Eliminating Taxes on Investment Gains
Would you believe many millionaires and billionaires are able to pay little to no taxes on the growth of their taxable investment portfolios? Getting hit with a capital gains bill is never fun, but smart tax planning can help keep taxes on your investments to a minimum or even eliminate them completely.
At the highest level, there are four common ways to not owe any taxes on your investment gains. First, keep investments inside of tax-advantaged accounts like a 401(k), IRA or Roth IRA. Taxes will eventually be due here when you make a withdrawal. Income limitations can also limit the benefits here to the wealthiest Americans. The second way is tax-efficient investing. Being a bit wiser with your buying and selling can help you realize fewer capital gains, or at least avoid realizing short-term capital gains, which are taxed as regular income. This is tax-loss harvesting, which I will discuss further down in this post. The fourth way has been described as invest-borrow-die, which is a strategy often used by families with dynastic wealth or even newer multi-millionaires and billionaires.
Essentially the invest-borrow-die strategy can translate into unlimited investment gains with no capital gains or income taxes ever coming due. You buy investments (or start a company or business) and never sell the holdings. To be able to utilize the value of your investments, you borrow against them, generating a tax deduction for the interest paid. (This interest deduction can help offset gains you may have realized in your portfolio). Eventually, you die receiving a step-up in cost basis for your investment gains. The step-up in basis means your heirs can sell the holding (if they choose to) and not owe any capital gains taxes. As a tax-planning financial planner, I will point out that if you have a substantial net worth, you will need to also minimize or eliminate estate taxes.

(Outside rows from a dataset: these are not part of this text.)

Relaxed structures: GaP/GaAs0.1875P0.4375Sb0.375 on AlAs0.4375P0.5625(001)

Each layer is strained to the substrate's lattice, and an alloy is one quasirandom cell.

Bulk GaAs0.1875P0.4375Sb0.375, strained in its (001) plane (3 As, 16 Ga, 7 P and 6 Sb atoms), relaxed in r2SCAN+rVV10:
32
Lattice="7.8517 0 0 0 7.8517 0 0 0 11.7431" pbc="T T T"
Ga 7.818 0.146 0.764
Ga 7.826 3.797 0.863
Ga 3.945 7.848 0.933
Ga 3.932 3.909 1.023
As 1.906 0.037 2.27
As 5.938 0.041 2.285
P 1.907 3.877 2.278
P 5.93 3.878 2.282
Ga 1.805 5.832 3.617
Ga 6.016 5.838 3.573
Ga 5.902 2.007 3.714
Ga 1.952 2.01 3.752
P 3.964 1.998 5.067
P 7.821 1.98 5.077
Sb 3.94 5.879 5.095
P 7.804 5.861 5.066
Ga 7.748 3.919 6.438
Ga 7.779 7.847 6.377
Ga 4.015 0.178 6.53
Ga 4.067 3.771 6.591
As 5.947 0.046 7.983
Sb 1.922 0.07 8.013
Sb 1.933 3.871 8.011
P 5.956 3.868 7.977
Ga 5.912 5.828 9.301
Ga 6.022 2.013 9.474
Ga 1.999 5.891 9.537
Ga 1.776 1.981 9.721
Sb 7.816 5.871 11.048
Sb 3.954 1.981 11.068
P 7.767 2 11.087
Sb 4.011 5.853 11.075

A superlattice of the two layers (5 As, 48 Ga, 36 P and 7 Sb atoms), relaxed in r2SCAN:
96
Lattice="7.8517 0 0 0 7.8517 0 0 0 33.5964" pbc="T T T"
Ga 0.006 0.006 0.576
Ga 0.008 3.919 0.602
Ga 3.918 0.118 0.665
Ga 3.917 3.823 0.695
P 1.942 0.023 1.976
P 5.907 0.023 1.963
P 1.941 3.908 1.998
P 5.908 3.908 1.981
Ga 5.915 1.962 3.341
Ga 1.961 5.895 3.312
Ga 5.887 5.895 3.302
Ga 1.933 1.962 3.351
P 3.926 1.963 4.661
P 7.848 1.963 4.709
P 3.926 5.894 4.656
P 7.848 5.894 4.659
Ga 3.924 0.002 6.011
Ga 3.924 3.929 6.008
Ga 7.848 3.939 6.023
Ga 7.848 7.844 6.026
P 1.963 3.932 7.361
P 5.883 3.932 7.362
P 1.963 7.85 7.361
P 5.883 7.85 7.361
Ga 1.96 1.963 8.705
Ga 5.885 1.963 8.704
Ga 1.962 5.892 8.71
Ga 5.883 5.892 8.708
P 3.924 5.892 10.05
P 3.924 1.961 10.052
P 7.847 1.961 10.051
P 7.847 5.892 10.052
Ga 7.847 0 11.406
Ga 3.926 3.93 11.388
Ga 7.846 3.926 11.393
Ga 3.925 7.849 11.4
P 1.965 3.927 12.724
P 5.882 3.928 12.737
P 1.964 7.847 12.746
P 5.882 7.847 12.756
Ga 1.976 1.973 14.069
Ga 5.871 1.972 14.085
Ga 1.961 5.875 14.087
Ga 5.886 5.877 14.105
P 0.007 1.978 15.393
P 3.914 1.974 15.447
P 0.008 5.872 15.442
P 3.914 5.87 15.449
Ga 0.015 0.028 16.72
Ga 0.007 3.895 16.789
Ga 3.911 3.922 16.832
Ga 3.908 7.846 16.765
As 5.907 0.019 18.145
P 5.905 3.902 18.141
As 1.94 0.015 18.214
P 1.938 3.901 18.192
Ga 5.978 5.839 19.478
Ga 5.898 2.007 19.572
Ga 1.836 5.826 19.564
Ga 1.96 2.015 19.652
P 3.976 1.999 20.973
P 7.813 1.981 20.966
P 7.791 5.858 20.962
Sb 3.948 5.875 21.058
Ga 7.776 7.847 22.288
Ga 7.747 3.916 22.351
Ga 4.019 0.191 22.465
Ga 4.071 3.756 22.528
As 5.953 0.048 23.915
Sb 1.917 0.072 23.947
Sb 1.929 3.868 23.949
P 5.962 3.861 23.91
Ga 5.914 5.824 25.238
Ga 6.025 2.011 25.416
Ga 2.003 5.891 25.488
Ga 1.775 1.979 25.672
Sb 3.961 1.979 27.025
P 7.761 2 27.037
Sb 4.022 5.849 27.032
Sb 7.812 5.868 27.003
Ga 7.804 0.15 28.467
Ga 7.818 3.789 28.572
Ga 3.964 7.846 28.644
Ga 3.945 3.906 28.738
As 1.902 0.045 29.948
As 5.947 0.045 30.031
P 1.905 3.87 29.976
P 5.939 3.87 30.031
Ga 1.791 5.843 31.284
Ga 6.055 5.836 31.333
Ga 1.953 1.998 31.454
Ga 5.898 2.005 31.5
P 0.011 1.976 32.834
P 3.915 1.985 32.83
P 0.011 5.872 32.821
Sb 3.911 5.883 32.752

When tax-loss harvesting, we are selling certain shares of an investment at a loss to reduce taxes on the investment portfolio at the end of the year. You can use up to $3,000 of short-term losses to offset regular income. If you are selling an investment with a long-term capital loss, those losses can help offset the capital gains from other investments that have been sold for a profit. Tax-loss harvesting can help wealthier investors rebalance or reposition some of their assets while minimizing taxes along the way.
We are just highlighting a few tax strategies that help billionaires pay little to no taxes. These are strategies you can likely employ as well to help reduce your tax liabilities today. Other strategies used by the wealthiest Americans would bore you to death if I tried to explain them in any detail. Some are just too costly, cumbersome, and complicated to implement unless you have millions upon millions of dollars of income to minimize taxes. Regardless of where you fall on the net worth and income scale, be proactive by taking steps to reach your financial goals and legally pay the least amount of taxes along the way.